Visual Heading Estimation for UAVs in Indoor Environments

Abstract

Recently, The UAV (Unmanned Aerial Vehicle) industry is getting a lot of attention, especially for very small drones that could fly indoors. Such a small drone can help perform rescue tasks such as investigating gas leaks or emergency situation that imposes risk on human intervention. Additionally, the UAVs can be utilized for indoor inspection and 3D mapping. The indoor environment is very challenging for the UAVs since the Global Navigation Satellite System (GNSS) cannot be reliably accessed to help UAV to locate itself. Various sensors could be mounted on UAVs to help the surveillance and navigation aspects of the operation.
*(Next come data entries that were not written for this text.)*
6.482, 8.314], [1.904, 3.363, 8.282], [1.91, 6.544, 9.532], [3.623, 3.178, 9.854], [0.21, 3.188, 9.888], [1.898, 1.035, 10.118], [-0.381, 5.655, 10.459], [4.192, 5.644, 10.471], [1.916, 4.605, 10.618], [4.285, 1.2, 10.624], [-0.474, 1.203, 10.63], [-1.935, 3.798, 10.544], [1.911, 2.472, 12.163], [4.522, 2.67, 12.328], [-0.71, 2.67, 12.338], [5.754, 0.134, 12.342], [3.182, 0.41, 12.469], [0.628, 0.413, 12.467], [0.614, 4.698, 12.504], [3.186, 4.683, 12.51], [-1.948, 4.985, 12.581], [-0.676, 4.12, 14.481], [3.195, 6.358, 14.419], [3.194, 1.978, 14.361], [4.489, 4.119, 14.471], [0.627, 6.35, 14.41], [0.639, 1.981, 14.351], [1.899, 4.121, 14.467], [-1.943, 6.411, 14.535], [5.763, 1.871, 14.311], [-0.635, 5.657, 16.471], [7.065, 1.232, 16.383], [3.207, 3.442, 16.471], [4.469, 5.639, 16.46], [4.476, 1.226, 16.378], [0.633, 3.435, 16.462], [1.922, 5.678, 16.476], [1.928, 1.246, 16.402], [5.762, 3.408, 16.458], [3.247, 0.505, 18.445], [-0.639, 2.702, 18.459], [3.207, 4.942, 18.496], [0.644, 0.505, 18.423], [4.483, 2.728, 18.462], [0.646, 4.93, 18.468], [5.797, 0.515, 18.425], [1.943, 2.732, 18.48], [-1.92, 4.92, 18.478]]}}], "notes_on_the_results": {"notes": ["in all of its cells the two crystals have mixed, so the interface isn't abrupt: the barrier there is that of the mixed layer found, and not of the contact's own crystal and face, and the interface energy includes the heat of that reaction, as far as this thin cell and short search let it go", "the search could add or remove atoms at the chemical potentials given, as if from a reservoir, and the interface energy includes what that gained; had the two crystals been their only source, with pure elements left over, the same cells would give −0.03 J/m², or less if those elements reacted in turn"]}, "run_times": ["structure search with the learned potential PET-MAD, 8 runs (117 to 192 atoms): 536 to 1,287 s each on 16 vCPUs (AMD EPYC, Intel Xeon).", "r²SCAN relaxation in our DFT code, 4 runs (119 to 129 atoms): 71 to 186 s each on 16 vCPUs (AMD EPYC, Intel Xeon).", "r²SCAN single point in our DFT code (129 atoms): 651 s on 16 vCPUs (Intel Xeon).", "r²SCAN single point in our DFT code, 3 runs (119 to 129 atoms): 126 to 155 s each on 16 vCPUs (AMD EPYC, Intel Xeon)."]}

[-6.504, 10.566, 11.732], [-6.677, 7.888, 11.955], [-2.097, 10.856, 11.993], [-2.272, 3.478, 12.16], [-3.008, 7.352, 13.587], [3.122, 7.055, 13.812], [0.072, 10.045, 14.307], [-4.965, 6.464, 14.361], [1.013, 6.423, 14.367], [-6.151, 10.248, 14.4], [-7.098, 7.708, 14.418], [-1.906, 11.523, 14.602], [-0.809, 7.909, 14.922], [0.403, 4.139, 14.826], [-1.82, 5.746, 14.694], [-3.971, 12.663, 14.562], [-0.479, 1.954, 14.685], [-2.789, 9.295, 14.766], [-2.122, 3.546, 14.919], [-4.944, 8.614, 15.654], [2.575, 5.189, 15.779], [1.594, 8.276, 15.861], [-4.078, 4.782, 15.977], [-0.452, 7.837, 17.17], [-1.833, 11.302, 16.968], [-7.263, 7.778, 16.779], [0.654, 4.364, 17.092], [-2.673, 8.917, 17.096], [-3.852, 12.601, 16.998], [-0.574, 2.184, 17.056], [-1.91, 5.863, 17.072], [-4.096, 6.878, 17.149], [-5.075, 10.451, 17.211], [2.875, 6.975, 17.324], [-2.785, 3.283, 17.289], [1.589, 2.568, 18.375], [0.218, 6.097, 18.656], [-0.656, 9.834, 18.447], [-6.161, 6.259, 18.418], [-2.935, 9.053, 19.441], [-3.949, 12.652, 19.445], [-0.619, 2.04, 19.492], [-1.968, 5.478, 19.418], [-5.044, 10.398, 19.698], [2.553, 6.893, 19.639], [-2.832, 3.197, 19.738], [-3.989, 6.85, 19.635], [-6.066, 8.147, 19.909], [1.545, 4.575, 19.89], [0.409, 8.124, 19.928], [-5.027, 4.627, 19.872], [-0.675, 4.0, 20.854], [-1.794, 7.428, 20.882], [-2.844, 11.008, 20.828], [-8.359, 7.49, 20.943], [-5.078, 10.377, 22.122], [2.456, 6.822, 22.055], [-2.84, 3.272, 22.138], [-4.025, 6.831, 22.119], [1.42, 4.54, 22.26], [0.273, 8.145, 22.323], [-5.087, 4.507, 22.223], [-6.203, 8.051, 22.282], [0.405, 2.309, 22.514], [-0.771, 5.847, 22.357], [-1.889, 9.37, 22.296], [-3.022, 12.896, 22.309]]}}], "notes_on_the_results": {"notes": ["at electron barriers under 0.16 eV the Fermi level is inside r²SCAN's own conduction band, whose electrons may hold the barrier up", "the search could add or remove atoms at the chemical potentials given, as if from a reservoir, and the interface energy includes what that gained; had the two crystals been their only source, with pure elements left over, the same cells would give 0.89 J/m², or less if those elements reacted in turn", "the calculated gap is 0.2 to 0.4 eV narrower than the measured one"]}, "run_times": ["structure search with the learned potential PET-MAD, 2 runs (166 to 178 atoms): 1,042 to 1,120 s each on 16 vCPUs (AMD EPYC).", "r²SCAN relaxation in our DFT code (178 atoms): 483 s on 60 vCPUs (AMD EPYC).", "r²SCAN single point in our DFT code (178 atoms): 439 s on 60 vCPUs (AMD EPYC).", "r²SCAN relaxation in our DFT code (166 atoms): 571 s on 16 vCPUs (AMD EPYC).", "r²SCAN single point in our DFT code (166 atoms): 210 s on 60 vCPUs (AMD EPYC)."]}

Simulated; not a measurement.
{"material": "Ba in Au at 550 K", "family": "solutes at the grain boundaries of liners, plugs and other chip metals", "design": {"metal": "Au", "solute": "Ba", "kelvin": 550}, "subject": "A solute's segregation to high-angle grain boundaries of a metal", "method": "The DFT code: r²SCAN with PAW at 420 eV and Gaussian smearing of 0.2 eV, extrapolated to none, with spin where the host is Co, and a starting spin on solutes that may keep one. One solute lies in a crystal of 96 to 128 atoms, or at one of three high-angle boundaries in a periodic bicrystal of 80 to 112. The learned potential PET-OMat (or PET-MAD, for Ti, and for O and F in Co, Mo and W) picks up to four sites at each, and DFT relaxes them. The boundaries' widths, the harmonic vibrations and the thermal expansion come from such a potential. White and Coghlan's isotherm combines the sites. Each energy is corrected, from DFT's stress, for the strain that the cell would release if the grain could swell or the boundary widen. The boundary's stiffness is the potential's.", "check_against_measurements": {"summary": "No usable free energy of one solute was found measured in any of these metals, so the checks are on others. On fourteen pairs in Cu, Ni, Al, Pt and Nb, the change between two solutes was 0.28 eV off, against 0.46 for predicting no change, and on ten in Fe it was 0.55 against 0.35, mostly since P and S were 1.1 and 0.7 eV too strong, with nearly every large change in the right direction. The measured values were about 0.6 of ours, so the error grows with the strength. Four pairs in hcp metals were checked, which is too few for a verdict. Ca and Y in Mg (−0.37 and −0.25 eV) were near the −0.32 and −0.27 that we derived from single boundaries' profiles (Mouhib 2024, whose own value from the peak is about −0.16, and Robson 2016). Co and Cr in Zr were too strong by 1.2 and 0.5 eV, against tracer diffusion's −0.07 and 0 (Corvalán Moya 2007), and the cause is unchecked. In an as-grown Ru film, which needn't be at equilibrium, one impurity that segregates in our calculation wasn't enriched at the boundaries (Wang and co-workers). Nothing checks the deepest site or the added volume, and the clean boundaries' energies, which the reports print, failed a check against hot metals, by threefold in W and Mo.", "properties": {"free energy of segregation to the boundaries": {"bar": "unchecked", "least_change_taken_as_resolved": "0.7 eV"}}, "failed": {"a clean boundary's energy": "an error in a change of 0.60 in the logarithm, against a bar of 0.30 and 0.50 for predicting no change"}}, "limits": "Three ordered boundaries stand for a polycrystal's. The sites fill independently, so solutes neither attract nor repel one another, beyond their own images 5 to 10 Å away. Whether the solute would dissolve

Range sensors such as 2D Lasers and LIDAR are very useful for providing valuable measurements towards reliable localization algorithms. Including such sensors will typically raise the system cost and limit the flight time due to increased power consumption. This research aims to assess the potential of using the typically installed UAV main camera to help estimate the UAV heading. The typical indoor environment includes many challenging situations such as monochrome surfaces and identical repeated patterns, especially in the ground surface. The research investigates the performance of different heading estimation approaches using a minimum cost configuration (without laser scanners). The proposed integration between the drone forward camera and the downward camera enhanced the navigation result compared to the other individual solutions using the downward camera only, forward camera only, or magnetometer. The performance of the investigated approaches in a real indoor flight is presented and discussed.